The marginal integral is usually intractable.
Name some options for posterior inference
MCMC sampling
Laplace approximation
Expectation propagation
Variational inference
What is the main advantage of variational inference?
It is the most scalable method currently known.
What is the main idea behind variational inference?
Approximate the true posterior by defining a family of approximate distrubution q_v and optimizing the variational parameters v.
What is the KL (Kullback Leibler) divergence?
KL(p(x)||q(x)) =
integ p(x) log(p(x)/q(x)) dx =
E[log(p(x)/q(x))]
What is differential entropy?
H[q(x)]= -Eq[log q(x)]
How is the KL divergence often used in variational inference?
Use a KL(q(z) ||p(z|x)) as objective function to minimize
What does Jensens inequality state, and for what function do we often use this inequality?
For concave functions f:
f(E[x]) >= E[f(x)]
This is often used for logarithmes,
log E[x] >= E[log(x)]
What can we do instead of minimizing KL(q(z) || p(z|x))?
We can maximise ELBO (Evidence Lower Bound): Eq[log p(x|z)] - KL(q(z) ||p(z)) = Eq[log p(x,z)] + H[log q(z|v)] = Eq[log p(x,z)] - Eq[log q(z|v)] = Eq[log p(x,z) / q(z|v)]
What is a mean field approximation?
In a mean field approximation q(z|x) is fully factorized, meaning q(z|x) = prod q(z_i).

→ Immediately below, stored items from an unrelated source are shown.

Relaxed point defects in KO4H8F (P21/c)

Each is one defect in a periodic cell, named by the atoms that it adds and removes. Nearby atoms may have rearranged, and its site needn't be the most stable one. Unless it was free, the lattice is the bulk crystal's, which may come from another functional.

One K vacancy (F8H64K7O32, net moment 1 μB), relaxed in r2SCAN+rVV10:
111
Lattice="-6.6211 0 -6.5566 6.7582 0 -6.5331 0.1371 -13.0907 -13.0897" pbc="T T T"
H -0.162 -10.917 -23.152
O -1.365 -11.783 -22.69
H 2.016 -12.593 -22.297
H -1.614 -11.628 -21.751
O 1.976 -11.797 -21.723
H 2.827 -11.716 -21.236
H -3.718 -11.823 -20.538
H -4.7 -12.98 -20.376
F 4.081 -11.368 -20.157
F -2.05 -11.318 -20.155
H 0.996 -11.415 -20.148
H -0.42 -11.075 -19.668
K 1.257 -8.3 -19.641
H -1.925 -12.904 -19.36
H 4.499 -12.872 -19.425
O 0.519 -10.979 -19.418
H -2.653 -10.78 -18.578
H 3.713 -10.797 -18.648
H -1.6 -7.634 -18.208
O -3.011 -10.566 -17.699
O 3.475 -10.507 -17.734
H 3.943 -9.673 -17.559
H -2.613 -9.717 -17.433
O 2.118 -7.31 -17.239
O -6.081 -10.427 -16.959
H 3.014 -7.631 -17.032
H 2.115 -6.374 -16.949
H 0.674 -4.375 -16.879
K 1.061 -11.453 -16.709
H 4.509 -11.445 -16.682
F -2.184 -8.209 -16.659
F 4.63 -8.233 -16.661
H -0.805 -4.801 -16.664
H -2.109 -11.656 -16.569
H -5.378 -10.779 -16.318
H 0.943 -8.269 -16.306
H -0.546 -8.67 -16.112
O -1.504 -12.131 -15.961
H -1.962 -6.642 -15.993
O 0.358 -8.892 -15.826
O -1.972 -5.71 -15.699
H -1.785 -11.853 -15.069
H -2.759 -8.659 -15.117
H 3.976 -8.68 -15.124
H 1.754 -5.518 -14.765
O 2.008 -12.105 -14.234
O -3.055 -8.851 -14.206
O 3.697 -8.898 -14.215
H -2.851 -9.804 -14.055
H 4.056 -9.794 -14.04
O 1.532 -5.808 -13.863
O -0.303 -2.183 -13.91
H 0.582 -1.958 -13.565
H -4.622 -5.249 -13.369
H -0.926 -1.601 -13.421
H 2.095 -5.236 -13.302
K -1.03 -4.802 -13.266
K 1.194 -8.544 -13.194
H -1.929 -7.941 -13.203
H 4.712 -7.861 -13.146
O -1.273 -7.498 -12.618
O 5.326 -7.391 -12.544
H 2.681 -3.133 -12.502
O -3.576 -4.265 -12.304
O 3.058 -4.02 -12.322
H -1.584 -7.692 -11.718
H -3.877 -4.422 -11.389
H 2.75 -4.276 -11.431
H 1.808 -0.916 -11.309
O 1.937 -7.473 -10.681
O 6.392 -4.223 -10.652
O -0.329 -4.103 -10.681
H 2.847 -7.788 -10.48
H 1.96 -6.513 -10.467
H 0.572 -4.337 -10.394
O 1.558 -0.846 -10.371
H -0.913 -4.671 -10.136
K -1.141 -1.507 -10.04
F 2.181 -4.936 -9.929
H 2.111 -1.521 -9.911
H 0.893 -8.222 -9.795
F -4.457 -4.803 -9.782
H -0.682 -8.556 -9.609
H -2.009 -6.575 -9.463
H 3.763 -5.392 -9.407
H -2.92 -5.328 -9.357
O 0.22 -8.715 -9.206
O -2.017 -5.653 -9.151
H 2.694 -3.455 -9.188
H -3.979 -3.236 -9.134
O 3.086 -2.593 -8.955
O -3.622 -2.345 -8.949
H 1.639 -5.453 -8.305
H 2.758 -2.368 -8.051
H -3.959 -2.091 -8.067
O -0.333 -2.169 -7.484
O 1.368 -5.711 -7.407
H 0.576 -2.028 -7.156
H -0.909 -1.623 -6.909
K -1.137 -4.717 -6.704
F 2.211 -1.937 -6.57
F -4.549 -1.558 -6.492
H 3.614 -1.122 -6.186
H -3 -1.033 -6.136
H 2.702 -3.371 -5.989
O 4.468 -0.684 -5.97
O -2.093 -0.723 -5.922
H 1.608 -1.29 -5.071
O 1.319 -0.987 -4.188
H 1.936 -1.416 -3.563
K -1.246 -1.685 -3.438
Relaxed surfaces of AgYO2 (R-3m)

Miller indices refer to the conventional cell with roughly a = 3.5 Å, c = 18.3 Å. A slab's termination, or an adsorbate's site, needn't be the most stable one. Unless it was free, the lattice is the bulk crystal's, which may come from another functional.

A (01-12) slab (5 Ag, 10 O and 5 Y atoms), relaxed in r2SCAN:
20
Lattice="3.5037 0 0 0 6.5264 0 0 0 28.116" pbc="T T F"
O 0 2.689 7.807
Y 1.752 1.555 8.39
Ag 0 4.627 8.437
O 0 0.106 8.893
O 1.752 1.714 10.57
Y 0 0.368 11.152
Ag 1.752 3.675 11.198
O 1.752 5.631 11.824
O 0 0.804 13.4
Ag 0 2.764 14.058
Y 1.752 6.028 14.058
O 0 4.725 14.716
O 1.752 6.425 16.292
Ag 1.752 1.853 16.918
Y 0 5.16 16.964
O 1.752 3.815 17.546
O 0 5.423 19.223
Ag 0 0.902 19.679
Y 1.752 3.974 19.726
O 0 2.84 20.309

Relaxed surfaces of Nb7N8 (Fm-3m)

Miller indices refer to the conventional cell with roughly a = 8.7 Å. A slab's termination, or an adsorbate's site, needn't be the most stable one. Unless it was free, the lattice is the bulk crystal's, which may come from another functional.

A (100) slab (24 N and 21 Nb atoms), relaxed in r2SCAN with the first 15 atoms held:
45
Lattice="6.166 0 0 0 6.166 0 0 0 25.6839" pbc="T T F"
Nb 3.083 0 11.75
N 1.539 1.539 11.75
N 4.627 1.539 11.75
Nb 0 3.083 11.75
Nb 3.083 3.083 11.75
N 1.539 4.627 11.75
N 4.627 4.627 11.75
N 0 0 13.926
N 3.083 0 13.93
Nb 1.541 1.541 13.93
Nb 4.624 1.541 13.93
N 0 3.083 13.93
N 3.083 3.083 13.934
Nb 1.541 4.624 13.93
Nb 4.624 4.624 13.93
N 1.474 1.474 7.363
N 4.692 1.474 7.363
N 1.474 4.692 7.363
N 4.692 4.692 7.363
Nb 0 0 7.452
Nb 3.083 0 7.509
Nb 0 3.083 7.509
N 0 0 9.422
N 3.083 3.083 9.45
N 3.083 0 9.572
Nb 1.609 1.609 9.576
Nb 4.557 1.609 9.576
N 0 3.083 9.572
Nb 1.609 4.557 9.576
Nb 4.557 4.557 9.576
N 1.568 1.568 16.089
N 4.598 1.568 16.089
N 1.568 4.598 16.089
N 4.598 4.598 16.089
Nb 0 0 16.209
Nb 3.083 0 16.152
Nb 0 3.083 16.152
Nb 1.562 1.562 18.119
Nb 4.604 1.562 18.119
Nb 1.562 4.604 18.119
Nb 4.604 4.604 18.119
N 3.083 0 18.44
N 0 3.083 18.44
N 3.083 3.083 18.426
N 0 0 18.486

Relaxed structures: CaGa2

In CaGa2, every Ca atom was replaced by Sr, La or Er. Each began in the structure of CaGa2, and the atoms and the lattice relaxed within its symmetry.

CaGa2 (P6/mmm), unstable to distortion according to a learned potential, relaxed in PBE+D3 (CP2K):
{"group": "P6/mmm", "cell": {"a": 4.353, "c": 4.061}, "sites": [["Ca", "1a", 0, 0, 0], ["Ga", "2d", "1/3", "2/3", 0.5]]}

LaGa2 (P6/mmm), relaxed in PBE+D3 (CP2K):
{"group": "P6/mmm", "cell": {"a": 4.309, "c": 4.398}, "sites": [["Ga", "2d", "1/3", "2/3", 0.5], ["La", "1a", 0, 0, 0]]}

ErGa2 (P6/mmm), spin-polarized, relaxed in PBEsol (VASP):
{"group": "P6/mmm", "cell": {"a": 4.362, "c": 3.538}, "sites": [["Er", "1a", 0, 0, 0], ["Ga", "2d", "1/3", "2/3", 0.5]]}

ErGa2 (P6/mmm), spin-polarized, relaxed in r2SCAN (VASP) (doubtful: it relaxed to a cell whose proportions differ from the given one's by over 8%):
{"group": "P6/mmm", "cell": {"a": 4.182, "c": 4.213}, "sites": [["Er", "1a", 0, 0, 0], ["Ga", "2d", "1/3", "2/3", 0.5]]}

SrGa2 (P6/mmm), held on the lattice of CaGa2, relaxed in PBEsol (VASP):
{"group": "P6/mmm", "cell": {"a": 4.315, "c": 3.998}, "sites": [["Ga", "2d", "1/3", "2/3", 0.5], ["Sr", "1a", 0, 0, 0]]}

SrGa2 (P6/mmm), held on the lattice of CaGa2, relaxed in r2SCAN (VASP) (doubtful: it relaxed to a cell whose proportions differ from the given one's by over 8%):
{"group": "P6/mmm", "cell": {"a": 4.252, "c": 4.371}, "sites": [["Ga", "2d", "1/3", "2/3", 0.5], ["Sr", "1a", 0, 0, 0]]}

The resulting distribution is with global parameters beta, and local paramters z_i is given by:
q(b, z|v) = q(B | lambda) prod (z_n | phi_n) with
v = [lambda, phi_1, phi_2…., phi_n]
In the mean field approximation the q-factors don’t depend directly on the data. How is the family of q’s connected to the data?
Trought the maximization of ELBO.
What is the algorithm for mean field approximation?
- Initialize parameters randomly
- Update local variational paramters
- Update global variational paramters
- Repeat.
What are the limitations of mean field approximation?
Generally mean field tend to be too compact, need a better class for approximation
Classical mean field approximation has to evaluate all datapoints to update parameters, making it unscaleable to large datasets. How can we leaviate this problem?
Use stochastic variational inference, updating the parameters with a stochastic subset of the data.
How do we maximize the ELBO?
Set q*(z_i) = exp(E{-i}[p(x,z)])